The Number Line in the Common Core

Background

Fraction Web

The web of fraction knowledge has many strands, including unit fractions, general fractions, proper and improper fractions and mixed numbers, equivalence or renaming, comparison, addition and subtraction, multiplication and division. These strands get all mixed together in teaching. Students need to learn the different interpretations so they have deep enduring understanding. Using concrete objects that students are familiar with will help them to learn the skills and feel confident in knowing fractions.

The web of fractions has structures (numerator and the denominator), have types of fractions (proper, improper, and mixed), use the operations, and the relationships of the fractions (fraction to fraction, fraction to decimals, fraction to percent, and equivalent). Along with the fraction components, students need to know how to use the different models to demonstrate fraction in representation. Visual diagrams, geometric shapes, and objects are used to exhibit the area model, the set model, and the linear measurement techniques.

Methods of Representing Fractions

It is recommended to use rectangles, squares, and triangles to depict fractions because Navajo looms and rugs correlate with these examples. Creating a visual representation of a fraction with a rectangle subdivided into the appropriate number of equal sections as the denominator, and with the number of shaded sections equal to the numerator is the area model representation.

The full first column of the first figure represents ¼. The second figure has 8 equal columns, and 2 of them are shaded, so it represents 2/8; also the columns are divided in three pieces, making 24 equal small rectangles, of which 6 are shaded, so the figure illustrates that 2/8 = 6/24. In the third figure, the shaded region is 9/32 of the whole.
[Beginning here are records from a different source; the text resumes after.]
DFT results

[r2SCAN on r2SCAN+rVV10 geometries] pristine Ir(111), Zn atom (in CH3Zn; bonded to C, and to 3 Ir of the surface) of reacted ZnMe2 (split into CH3Zn (on Ir) and CH3 (on Ir)), surface coverage 0.98 nm⁻² (remark: other products may be lower): ground-state Bader charge of Zn = 0.65 e, net Bader charge of the core-ionized zinc atom, core-hole charge included = 1.04 e, adsorbate's uptake of Bader electrons in response to core ionisation (overstates the charge transfer) = 0.66
[DFT (r2SCAN)] wurtzite ZnO in P63mc, F on O's site next to a vacancy of Zn, charge -1, atom: Zn with 3 O at 1.93 to 1.95 Å and 1 F at 2.04 Å, 2.0 Å from the defect: ground-state Bader charge of Zn = 1.30 e, Δq_Bader(Zn) relative to the pristine bulk = 0.03 e
[r2SCAN on r2SCAN+rVV10 geometries] gaseous dimethylzinc (ZnMe2), Zn atom (bonded to 2 C), free molecule: ground-state Bader charge of Zn = 0.77 e, net Bader charge of the core-ionized zinc atom, core-hole charge included = 1.36 e
[DFT (r2SCAN)] InGaZnO4 in No. 10, Mg-for-Zn substitution (MgZn), Ga and Zn ordered in rows, charge 0, atom: Zn with 5 O at 1.97 to 2.36 Å, 3.2 Å from the defect: ground-state Bader charge of Zn = 1.33 e, Δq_Bader(Zn) relative to the pristine bulk = 0.00 e
[r2SCAN+rVV10] one Zn atom on free-standing monolayer h-BN with a single N vacancy, where it lands from above: QTAIM charge of Zn = 0.06 e, Hirshfeld-partitioned spin magnetization on Zn = 0.53 Bohr magnetons, M_tot = 1 Bohr magnetons, shortest Zn–B interatomic distance = 2.22 Å
[DFT (r2SCAN)] added Zn atom in a-MgAl2O4, in the +2 charge state, mean over the most stable site of each cell (remark: a learned potential made the glass): QTAIM charge of Zn = 1.29 e, M_tot = 0 Bohr magnetons
[r2SCAN on r2SCAN+rVV10 geometries] bare NiSi(010), in the setting Pnma, whose b is the shortest axis, Zn atom (in C2H5Zn; bonded to C, and to 2 Si and 2 Ni of the surface) of reacted ZnEt2 (split into C2H5Zn (on Ni and Si) and C2H5 (on Si)), coverage 0.44 per nm² (remark: the thin slab distorts; the surface is metastable, as it has a lower form; other products may be lower): ground-state Bader charge of Zn = 0.45 e, net Bader charge of the core-ionized zinc atom, core-hole charge included = 0.73 e, adsorbate's uptake of Bader electrons in response to core ionisation (overstates the charge transfer) = 0.75
[r2SCAN (VASP)] GaP in No. 216, Zn on Ga's site at the antiphase boundary on (110), after shear displacement parallel to the boundary plane, starting from the ideal structure, defect charge q = -1: zinc Bader net charge at the nearest site to the fault plane = 0.4 e, d_min(Zn–P) at the site closest to the fault plane = 2.332 Å, distance of the Zn atom from its nominal position when occupying the site nearest the fault plane = 0.07 Å, QTAIM charge of Zn at a site remote from the fault = 0.6 e, shortest Zn–P bond length far from the fault = 2.346 Å, Zn off-site displacement (far from the fault plane) = 0.00 Å
[DFT (r2SCAN)] TaC in No. 225, Zn interstitial (Zn(i)): q_Bader(Zn) = 0.45 e, local magnetic moment on Zn = 0.0 Bohr magnetons, relaxation volume ΔV_rel = 17.9 Å³, d_min(Zn-C) = 1.97 Å, d_min(Zn-Ta) = 2.32 Å
[DFT (r2SCAN)] TiAlN2 in I41/amd, Zn migration by the interstitial mechanism, an ordered alloy: Bader charge of Zn in the lowest-energy configuration = 0.62 e, magnetic moment of Zn in the lowest-energy state = 0.0 Bohr magnetons, defect relaxation volume in the ground state = 20.7 Å³, minimum Zn-N distance in the ground state = 1.86 Å, minimum Zn-Al distance in the ground state = 2.21 Å, minimum Zn-Ti distance in the ground state = 2.24 Å
[r2SCAN on r2SCAN+rVV10 geometries] bare α-Al2O3 (0001) substrate, Zn atom (in C2H5Zn; bonded to C, and to 3 O of the surface) of reacted ZnEt2 (split into C2H5Zn (on O) and C2H5 (on Al)), surface coverage 0.73 nm⁻² (remark: other products may be lower): ground-state Bader charge of Zn = 1.07 e, net Bader charge of the core-ionized zinc atom, core-hole charge included = 1.64 e, adsorbate's uptake of Bader electrons in response to core ionisation (overstates the charge transfer) = 0.20
[r2SCAN (VASP)] GaSb in F-43m, Zn on Ga's site at the antiphase boundary on (110), charge -1: zinc Bader net charge at the nearest site to the fault plane = 0.2 e, d_min(Zn–Ga) at the site closest to the fault plane = 2.380 Å, distance of the Zn atom from its nominal position when occupying the site nearest the fault plane = 0.07 Å, QTAIM charge of Zn at a site remote from the fault = 0.3 e, shortest Zn–Sb bond length far from the fault = 2.616 Å, Zn off-site displacement (far from the fault plane) = 0.01 Å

The shaded area can also be thought of as ¾ of the columns it occupies, and these columns are 3/8 of the whole rectangle, so the picture can be taken as illustrating the multiplication ¾ x 3/8 = 9/32.
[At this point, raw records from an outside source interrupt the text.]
Calculated properties

Task: estimate the PBE result for Zn substituting for Cu in delafossite YCuO2 (space group R-3m) (1 in 7) (remark: doubtful: it includes the strain energy of another functional's geometry).
Answer: substitution energy E_sub 0.9 eV

Task: estimate the LDA result for monoclinic ordered In0.4Ga0.2Al0.4As (space group Cm).
Answer: harmonic mean of the directional hole effective masses 0.098 m0

Task: estimate the PBE0@PBE result for a (010)-oriented surface of M-type TaYO4 (16.6 Å thick layer).
Answer: valence band maximum below the vacuum level 8.7 eV

Q: What does PET-OMat-S (machine-learned potential) give for monoclinic Pb3Ge8Si3 (space group Cm)?
A: The bulk modulus B_0 is 48 GPa.

Q: What does r2SCAN give for a two-dimensional crystal of ordered Sn0.5Si0.5SSe (remark: doubtful: the cell and its end members may not have kept one structure)?
A: The mixing energy relative to isostructural SiSSe and SnSSe sheets is 50.88 meV atom⁻¹.

Q: What does r2SCAN+rVV10 give for a substitutional Ga impurity at the Sn site (site 2 of 3) in orthorhombic hafnium tin oxide HfSn3O8 (space group Pmmm) (1 out of 6)?
A: The net magnetic moment of the simulation cell (spin only) is 0.926 μB and the largest atomic spin magnetic moment is 0.129 μB.

Task: estimate the MACE-MPA-0 (machine-learned potential) result for the (10-10) surface of Co2NiSi6 (space group P-3m1) (6.6 Å film).
Answer: specific surface energy 1.6 J/m2

Q: What does PBEsol give for a neutral vacant W site in cubic Ta7W intermetallic (space group Im-3m) (32-atom simulation cell, Ta-rich chemical potentials) (remark: doubtful: it includes the strain energy of another functional's geometry)?
A: The ΔE_f is 3.9 eV.

Task: estimate the LDA result for a (001)-oriented surface of tetragonal magnesium zinc oxide Mg2ZnO3 (space group I4/mmm) (12.7 Å thick layer).
Answer: valence band maximum below the vacuum level 4.7 eV

Task: estimate the PBE result for a (010)-oriented surface of orthorhombic titanium niobium germanide TiNbGe2 (space group Cmmm) (4.7 Å thick layer) (remark: doubtful: it includes the strain energy of another functional's geometry).
Answer: specific surface energy 1.0 J/m2

Q: What does PBEsol give for a two-dimensional crystal of NbInP2Br2 (remark: doubtful)?
A: The valence band maximum below the vacuum level is 6.0 eV.

Q: What does LDA give for AlSb (space group I-4m2) (under -1.5% of biaxial strain in the (001) plane)?
A: The lattice parameter along the a axis is 4.269 Å.

Q: What does PBE give for a (110)-oriented surface of tetragonal PtAl intermetallic (space group P4/mmm) (9.1 Å thick layer)?
A: The density of states within about 0.2 eV of the Fermi energy is 0.323 states/eV per atom.

Task: estimate the rev-vdW-DF2 result for a (100)-oriented surface of tetragonal lanthanum copper germanide LaCu2Ge2 (space group I4/mmm) (4.2 Å thick layer).
Answer: work function Φ 4.0 eV

Task: estimate the revPBE result for a neutral vacant As site (site 1 of 5) in monoclinic ordered In0.4Al0.6As (space group Cm) (supercell of 30 atoms) (remark: doubtful).
Answer: net magnetic moment of the simulation cell (spin only) 0.333 μB and largest atomic spin magnetic moment 0.029 μB

Task: estimate the GFN1-xTB (tight binding) result for trigonal B6N3As2P (space group P31m).
Answer: average volume per atom 9 Å³/atom

Q: What does AM05 give for the (010) surface of ZrO2 (space group Pnma) (3.4 Å film) (remark: doubtful: it includes the strain energy of another functional's geometry)?
A: The specific surface energy is 0.9 J/m2.
When ZrO2 (monoclinic, P21/c) is measured, the mean surface energy is 2.9 J/m² (surface enthalpy, hydrated surface, averaged over facets, calorimetry on nanoparticles).

Task: estimate the PBE+D3(BJ) result for a two-dimensional crystal of trigonal hafnium oxide HfO2 (space group P-3m1) (3 layers thick).
Answer: cleavage energy E_cl 0.4 J/m2

Q: What does PBE give for cubic MnFePtGa intermetallic (space group F-43m)?
A: The bulk modulus B_0 is 188 GPa.

Q: What does PBEsol give for the (11-20) surface of InGaO3 (space group R3c) (5.3 Å film)?
A: The valence band maximum below the vacuum level is 6.8 eV.

Q: What does PBE give for a substitutional N impurity at the O site (site 4 of 8) in monoclinic ordered Ta1.5Nb0.5O5 (space group Cm) (10% N substitution) (remark: doubtful)?
A: The largest atomic spin magnetic moment is 0.464 μB.

Task: estimate the PBEsol result for a (001)-oriented surface of beta-tin Si (16.5 Å thick layer).
Answer: average nearest-neighbor distance 2.431 Å, slab thickness between the outermost nuclei 15.07 Å and shortest interatomic contact 2.387 Å

Q: What does PBE give for a (11-20)-oriented surface of hexagonal chromium silicide CrSi (space group P6_3/mmc) (8.3 Å thick layer)?
A: The specific surface energy is 0.7 J/m2.

Q: What does PBEsol give for trigonal MgGeN2 (space group P3m1)?
A: The second-order elastic constant C44 is 53.76 GPa, the polycrystalline Poisson's ratio ν (Hill average) is 0.284, the longitudinal wave velocity of the polycrystalline aggregate is 7.379 km s⁻¹, the aggregate shear-wave velocity V_S is 4.054 km s⁻¹ and the θ_D from elastic constants is 587.2 K.

Q: What does HSE06@PBE give for the (100) surface of Ge4S3Se5 (space group C2) (5.1 Å film)?
A: The valence band maximum below the vacuum level is 5.8 eV.

Q: What does PBEsol give for C substituting for As (site 4 of 4) in Al3BAs4 (space group P3m1) (1 in 16)?
A: The lattice parameter along the a axis is 3.769 Å, the length of lattice vector c is 12.71 Å, the ⟨d⟩ from the doped site to its 4 NNs is 1.979 Å and the relative change in mean atomic volume is -4.766 %.

Task: estimate the PET-MAD-S 1.6 (machine-learned potential) result for a (11-20)-oriented surface of trigonal ordered Mg0.5Zn0.5O (space group P3m1) (6.5 Å thick layer).
Answer: specific surface energy 1.3 J/m2

Q: What does PBEsol give for the (001) surface of Zr2N (space group P42/mnm) (4.9 Å film)?
A: The specific surface energy is 2.4 J/m2.

Q: What does r2SCAN give for a neutral N vacancy (site 2 of 2) in β-Si3N4 (space group P63/m) (28-atom cell) (remark: doubtful)?
A: The calculated largest spacing between adjacent energy levels near the Fermi level is 1.243 eV.
When undoped Si3N4 (amorphous) is measured, the band gap is 5.0 eV (stoichiometric).

Q: What does rVV10 give for a two-dimensional crystal of monoclinic ordered W0.5Mo0.5O3 (space group Pm) (number of layers: 1)?
A: The cleavage energy E_cl is 0.4 J/m2.

Task: estimate the PBE result for a neutral Zn-on-S antisite in tetragonal ordered ZnS0.5Se0.5 (space group P-4m2) (supercell of 32 atoms).
Answer: largest atomic spin magnetic moment 0.233 μB

Q: What does r2SCAN give for a thin (110)-oriented layer of CoFe intermetallic (approximately 10 Å thick, with Al on the outermost Fe sites)?
A: The work function Φ is 4.7 eV.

The set model is a display of individual shapes, with a distinguished subset to match the fraction. Below, are weaving tools as a set model. There are 6 tools for weaving. The 2 spindles are 2/6 of the whole collection, and the weaving comb is 1/6 of the collection.

Usually manipulatives, diagrams of pictures, and real objects are used to show understanding. Set models have numerous uses, including comparing like and unlike fractions, adding, subtracting, equivalent fractions, simplifying fractions, and more. Using weaving tools for the loom to demonstrate objects will help students visualize the patterns of fractions. These tools include weaving combs, baton, and sieve, skeins of wool of different colors, patterns of different rugs, and others. Students are able to sketch and orally explain, then write the set model created. 
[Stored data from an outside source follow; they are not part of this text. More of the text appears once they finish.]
Simulation summary

At the DFT-PBE level, Mn2Fe4CdPb (R-3m, no. 166) shows a heat of formation of 0.45 eV/atom.

At the DFT (r2SCAN) level, W3NbGeSi7 (Cm, no. 8) shows a heat of formation of -0.29 eV/atom.

At the DFT (r2SCAN) level, Cd6SSe3Te2 (P3m1, no. 156) shows a heat of formation of -0.67 eV/atom.

According to LAK, RuO2 (Fm-3m) (remark: doubtful: it includes the strain energy of another functional's geometry) has a heat of formation of -1.19 eV/atom. When RuO2 (P42/mnm) is measured, the formation enthalpy is -72.8 kcal/mol, or -1.05 eV/atom (298 K).

At the DFT-PBEsol level, AgWP2Se6 (C2) (remark: doubtful: it includes the strain energy of another functional's geometry) shows a heat of formation of -0.04 eV/atom.

At the MACE-MPA-0 (machine-learned potential) level, HfZr3Se8 (Cmmm) shows a heat of formation of -1.05 eV/atom.

According to PET-OMAD-S+D3(BJ) (machine-learned potential), Zr3Si3N8 (C2) has a heat of formation of -1.35 eV/atom.

At the PET-OMAD-S (machine-learned potential) level, CsRbLi4Br6 (C2/m, no. 12) shows a heat of formation of -1.73 eV/atom.

According to optB88-vdW, B2Te5 (I4/m, no. 87) (remark: doubtful: it includes the strain energy of another functional's geometry) has a heat of formation of 0.22 eV/atom.

According to DFT-PBE, ordered AlP0.25As0.75 (P3m1, no. 156) has a heat of formation of -0.51 eV/atom.

At the DFT-PBEsol level, CuPt-ordered In2AsSb (R3m) shows a heat of formation of -0.11 eV/atom.

According to PET-OMat-S (machine-learned potential), ordered WSe0.5Te1.5 (P-6m2, no. 187) (P3m1 ordered phase, 0% dissimilar pairs) (remark: doubtful: it includes the strain energy of another functional's geometry) has a heat of formation of -0.16 eV/atom.

At the DFT-PBEsol level, MnPb3Se2Te2 (Pm) (remark: not the ground state) shows a heat of formation of -0.30 eV/atom.

At the DFT (LDA) level, PtN6H12O4 (C2/m) (remark: doubtful: it includes the strain energy of another functional's geometry) shows a heat of formation of -0.75 eV/atom.

At the DFT-PBE level, ordered MnHg0.5Cd0.5 (Fm-3m, no. 225) shows a heat of formation of 0.27 eV/atom.

At the MACE-MPA-0 (machine-learned potential) level, Ti3Ta3Al2C4 (P3m1, no. 156) shows a heat of formation of -0.75 eV/atom.

According to DFT-PBEsol, NaAgClI (P4/mmm, no. 123) has a heat of formation of -1.00 eV/atom.

At the DFT-PBEsol level, ordered PbS0.25Se0.75 (Imma, no. 74) shows a heat of formation of -0.58 eV/atom.

According to DFT-PBE, Na2CoFeF6 (C2/m, no. 12) has a heat of formation of -2.18 eV/atom.

At the SevenNet-0 (machine-learned potential) level, MgCdSi (I-4m2) shows a heat of formation of 0.25 eV/atom.

At the WC level, SnGe3Se8 (P-4) (remark: doubtful: it includes the strain energy of another functional's geometry) shows a heat of formation of -0.23 eV/atom.

At the PET-OMAD-S (machine-learned potential) level, CdAl2Se2Te2 (Ama2, no. 40) (C2 ordered phase, 50% dissimilar pairs) shows a heat of formation of -0.53 eV/atom.

According to MACE-MPA-0 (machine-learned potential), Hf2ZrTaO8 (Pmm2, no. 25) has a heat of formation of -3.39 eV/atom.

At the vdW-DF2 level, Ba2LaAg3O7 (Pmmm, no. 47) shows a heat of formation of -1.96 eV/atom.

According to r²SCAN+rVV10, AlBP2 (C2/m, no. 12) (remark: doubtful: it includes the strain energy of another functional's geometry) has a heat of formation of -0.06 eV/atom.

According to revTPSS, Pb3Si4Ge7 (Cm, no. 8) (remark: doubtful: it includes the strain energy of another functional's geometry) has a heat of formation of 0.23 eV/atom.

At the PBE+D2 level, NbSbI (R3m, no. 160) (remark: doubtful: it includes the strain energy of another functional's geometry) shows a heat of formation of -0.09 eV/atom.

According to MACE-MPA-0 (machine-learned potential), CoNiSi4 (I4_1/amd, no. 141) has a heat of formation of -0.45 eV/atom.

At the DFT (r2SCAN) level, HfVN2 (P-6m2) (remark: doubtful: it includes the strain energy of another functional's geometry) shows a heat of formation of -1.47 eV/atom.

At the revPBE level, ZrTi2CoSi4 (Pm, no. 6) shows a heat of formation of -0.55 eV/atom.

At the SCAN level, ordered PtRuGe0.5Si1.5 (Pm, no. 6) (remark: doubtful: it includes the strain energy of another functional's geometry) shows a heat of formation of -0.69 eV/atom.

At the PET-MAD-S 1.6 (machine-learned potential) level, ordered W1.5Mo1.5BP (Amm2, no. 38) shows a heat of formation of -0.23 eV/atom.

In teaching fractions, it is important to have students become mindful of the quantity that represents the whole, or unit. A fraction, or any number, expresses the size of a quantity in relation to a unit. In the area model, the unit is usually understood to be the whole rectangle. In a set model, the unit is usually understood to be the whole set. But in some situations, the unit may be chosen differently. It is essential to have students always specify the unit to which a fraction refers, until it becomes an automatic process.¹

The linear measurement model is a concrete version of the number line method. Linear measurement plays an important role in creating a Navajo loom and rug. The number line is created to indicate numbered markings as unit segments on a line. For example the distance from 0 to 1 is known as a unit segment and additional units of whole numbers are marked at the same distance, consecutively. My students will create a loom from a piece of cardboard that has lines marked consecutively by short cuts, horizontally at the bottom of the cardboard. The distance between these short cuts is the warp width which is the anchor for the string. The stripe patterns created vertically are the fractional parts of the whole rug, known as the weft. These fraction components are also marked along a line resembling a number line.

The warp is cut into sections of ⅛ of an inch marked horizontally on each end of the cardboard. These marks will correspond to the unit segments on a number line. The warp cuts are for the threads stretched lengthwise. The wefts are the strings woven between and through the warp strands. The weft determines the vertical patterns of the striped rug and will establish the fraction part to a whole.

The Number Line

The number line can be thought of as an ideal ruler. It is a natural tool to use in weaving, or in any activity involving length measurement. Other tools for length measurement, especially for showing fractions of a unit length, are fraction strips and fraction bars. Cuisenaire rods can also be used to teach about length, especially the addition of lengths. When using the number line, it is not necessary to show the whole line, and in particular, the zero or origin does not need to be displayed. However, it is important for students to understand the Measurement Principle:

The number that labels a point on the number line tells the distance of the point from the origin, as a multiple of the unit length.

The distance between any two points labeled by consecutive whole numbers is always equal to the unit length.²

The features of a line are the order, distance, and length. These features are used to introduce a unit length/bar, and compare other lengths to multiples of the unit.³ To form a number line, first choose an origin (“0”), then choose a unit interval, (the other end from 0 is “1”), and lay off unit intervals moving to the right (i.e. + direction).⁴ Once a unit segment has been chosen on a given straight line, the places of all the whole numbers are fixed on the line. ⁵   In fact, all numbers are assigned to points. However, it is takes more work to determine where other numbers should go.